The ‘ace in the hole’ federal budget 2023-24 was the $4.2bn surplus, the first in 15 years. The surplus was caused because of a surge in corporate and individual tax take. The push of corporate and individual tax receipts is because of high commodity prices, high employment, and inflation. In 2023-24, it is expected that the budget will deliver a deficit of $13.9 billion and in 2024-25, it might be $35.1bn.

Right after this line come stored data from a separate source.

Q: What does r²SCAN give for Ti6C2N (P42/mnm)?
A: The charge-current spin polarization Pj (majority spin positive) is 0.00 %, the ħω_p (minimum over directions) is 3.34 eV, the plasma frequency maximized over polarization directions is 3.92 eV, the ρλ product is 13.8 10⁻¹⁶ Ω m², the resistivity × electron MFP, best axis is 11.6 10⁻¹⁶ Ω m² and the (ρλ)_max (worst axis) is 15.1 10⁻¹⁶ Ω m².

Task: estimate the r²SCAN+rVV10 result for sodium lead chloride (Na2Pb3Cl8) (C2/m).
Answer: theoretical band gap 3.82 eV

Q: What does Boltzmann equation in r²SCAN give for BeAlAsTe (P3m1) (temperature: 300, grain: 20)?
A: The κl,avg (300 K, phonon BTE, r2SCAN) is 49.79 W m⁻¹ K⁻¹, the smallest eigenvalue of the κL tensor at 300 K (r2SCAN-BTE) is 37.83 W m⁻¹ K⁻¹, the r2SCAN Boltzmann-transport lattice thermal conductivity anisotropy (highest/lowest direction) at 300 K is 1.47, the r2SCAN Boltzmann-equation mean phonon linewidth relative to frequency at 300 K is 0.33 %, the fraction of the phonon thermal conductivity carried by interband tunneling at 300 K (r2SCAN BTE) is 0.03 % and the direction-averaged κL (r2SCAN, 300 K, 20 nm grains) is 6.4 W m⁻¹ K⁻¹.

Task: estimate the HSE06 result for thallium iron sulfide (Tl3FeS4) (C2).
Answer: theoretical band gap 1.74 eV

Task: estimate the r²SCAN+rVV10 result for GaSiSe (R-3m).
Answer: formation energy -0.44 eV atom⁻¹

Q: What does r²SCAN+rVV10 give for MgCdP4 (F222)?
A: The magnetic moment is 0.00 μ_B/atom.

Q: What does r²SCAN give for the (0001) face of tungsten osmium nitride (W2OsN) (P63/mmc)?
A: The E_vac − EF is 5.77 eV.

Task: estimate the HSE06 result for barium actinium zinc telluride (BaAc2ZnTe5) (I4/mcm).
Answer: theoretical smallest direct gap 1.24 eV

Q: What does r²SCAN give for zirconium bismuth sulfide (Zr5Bi3S) (P63/mcm)?
A: The formation energy is -0.77 eV atom⁻¹.

Task: estimate the Boltzmann equation in the hybrid HSE06 result for SnGeO4 (I41md) (temperature: 300).
Answer: average lattice thermal conductivity at 300 K (HSE06) 17.6 W m⁻¹ K⁻¹, lattice contribution to the thermal conductivity at 300 K, minimized over direction (Boltzmann equation, HSE06 hybrid functional) 13.98 W m⁻¹ K⁻¹, lattice thermal conductivity anisotropy ratio κ_max/κ_min at 300 K (BTE, HSE06) 1.77, HSE06 mean relative line width of the phonon modes at 300 K from the Peierls-Boltzmann equation 1.40 % and proportion of lattice thermal conductivity due to interband phonon tunnelling at 300 K (Boltzmann transport, HSE06) 3.33 %

Q: What does evGW0 from r²SCAN give for ScSbSe3 (R3m)?
A: The minimum vertical QP gap in eigenvalue-only self-consistent GW with fixed W (evGW0) is 1.39 eV.

Q: What does r²SCAN+rVV10 give for the Mg(OH)Br(10-10) surface (P63mc) (another cut)?
A: The γ_surf is 0.65 J/m^2.

Task: estimate the r²SCAN result for BaCaAg4 (P6/mmm).
Answer: density ρ 6.38 g/cm³, E_compound − E_competing phases -1 meV per atom, cohesive energy (E_coh) 2.88 eV atom⁻¹ and electronic density of states at the Fermi level N(EF) 0.31 per eV per atom

Task: estimate the Boltzmann equation in PET-MAD, on a structure that the potential relaxed and DFT didn't result for bismuth zinc oxide (Bi2Zn3O6) (I-4) (temperature: 300).
Answer: average phonon broadening relative to mode frequency at 300 K from the BTE with a machine-learning force field 8.12 %

Q: What does PBEsol give for LaZnGa2AlP4O (P63mc)?
A: The formation energy is -1.03 eV atom⁻¹.

Q: What does r²SCAN give for BiTa3S6 (P6322)?
A: The formation energy is -1.01 eV atom⁻¹.

Q: What does r²SCAN give for TlSnF6 (R-3)?
A: The density ρ is 5.59 g/cm³, the E_compound − E_competing phases is 75 meV per atom, the cohesive energy (E_coh) is 3.70 eV atom⁻¹ and the electronic density of states at the Fermi level N(EF) is 0.06 per eV per atom.

Task: estimate the Boltzmann equation in r²SCAN+U result for hafnium molybdenum oxide (Hf2MoO6) (P-1) (remark: without scattering by spins).
Answer: ratio of κph along the most conductive direction to that along the least conductive (300 K, Boltzmann equation, r²SCAN+U) 1.68, r2SCAN+U BTE phonon thermal conductivity κph in the direction of poorest heat conduction at 300 K 15.02 W m⁻¹ K⁻¹, Tr(κph)/3 at 300 K from the phonon Boltzmann equation at the r2SCAN+U level 19.38 W m⁻¹ K⁻¹ and r2SCAN+U direction-averaged lattice thermal conductivity κL for 20 nm grains at 300 K 6.3 W m⁻¹ K⁻¹

Task: estimate the r²SCAN+D4 result for gallium iodide (GaI) (Fm-3m).
Answer: formation energy -0.27 eV atom⁻¹

Task: estimate the r²SCAN result for MgAs4 (P41212).
Answer: magnetic moment 0.00 μ_B/atom

Task: estimate the the Boltzmann equation for a metal (on r²SCAN's electron-phonon coupling, with PBEsol's spin-orbit correction) result for zeta-phase Ta4C3 (spin-orbit: if heavy).
Answer: ρph(300 K) from r2SCAN with any SOC correction 24.47 μΩ·cm, r2SCAN electron-phonon resistivity at 300 K in the lowest-resistivity direction, including any SOC correction 20.43 μΩ·cm, ρ_max/ρ_min over directions (r2SCAN, SOC-corrected where applicable) 1.98, electron mean free path λ at 300 K (r2SCAN, with any SOC correction) 9.3 nm, electron momentum relaxation time at 300 K (Drude model) 13.7 fs and electrical resistivity of a square nanowire 8 nm wide at 300 K (r2SCAN, with any SOC correction) 40.1 μΩ·cm

Q: What does PBEsol give for magnesium nickel boride (Mg3Ni20B6) (Fm-3m)?
A: The density ρ is 7.64 g/cm³, the E_compound − E_competing phases is -9 meV per atom and the electronic density of states at the Fermi level N(EF) is 0.50 per eV per atom.

Q: What does r²SCAN+rVV10 give for Sb8O8BrCl3F4 (P1)?
A: The volume per atom is 19.2 Å³ per atom.

Task: estimate the HSE06 result for strontium copper oxide (Sr4Cu2O7) (C2/m) (temperature: 600).
Answer: c-axis κl at T = 600 K obtained by solving the BTE at the HSE06 level 1.57 W m⁻¹ K⁻¹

Social initiatives dominated the Budget:

  • Relief from energy bills for some homes and small businesses
  • Increasing Commonwealth rent assistance
  • Increasing JobKeeper and other income support payments
  • Encouraging doctors to offer bulk billing by tripling the incentive for children under 16 and pensioners and other Commonwealth card holders
  • Expansion of access to the single parenting payment

The stage 3 tax cuts that were set to go into effect on July 1st, 2024, are still in place. By combining the 32.5% and 37% rates into a single 30% rate for people making between $45,001 and $200,000, Stage 3 drastically reduces the complexity of the tax brackets. The quick asset write-off will let small businesses write off several assets totalling up to $20,000 in the year of purchase.

What was not included in the budget?

The loss carry back regulations for businesses were not mentioned, indicating that they will also expire on June 30, 2023, along with the interim full expensing rules. Instead of carrying tax losses forward to subsequent years, qualifying corporations may use them to offset taxable earnings from certain prior income years under the loss carry back provisions.

There is no mention of Division 7A’s simplification, which would apply in cases where shareholders obtain corporate earnings through loans, payments, or debt forgiveness. To lessen Division 7A’s compliance burden, improvements were proposed in the federal budget for 2016–17. Originally scheduled to take effect on July 1, 2018, these reforms were postponed several times before the government declared that they will take effect on January 1 of the income year that follows the date they obtain royal assent. With the exception of a Treasury discussion paper published back in October 2018, this problem is still unresolved.

The budget also doesn’t indicate either the technology investment boost or the skills and training boost. The previous government announced these measures that would give a bonus deduction equivalent to 20% of qualifying expenditure if the legislation having these measures is passed in its current form. The Technology Investment Boost aims at expenses incurred between 7:30 pm (ACT) on March 29, 2022, and June 30, 2023. The skills and training boost aims at expenses incurred between 7:30 pm (ACT) on March 29, 2022, and June 30, 2024.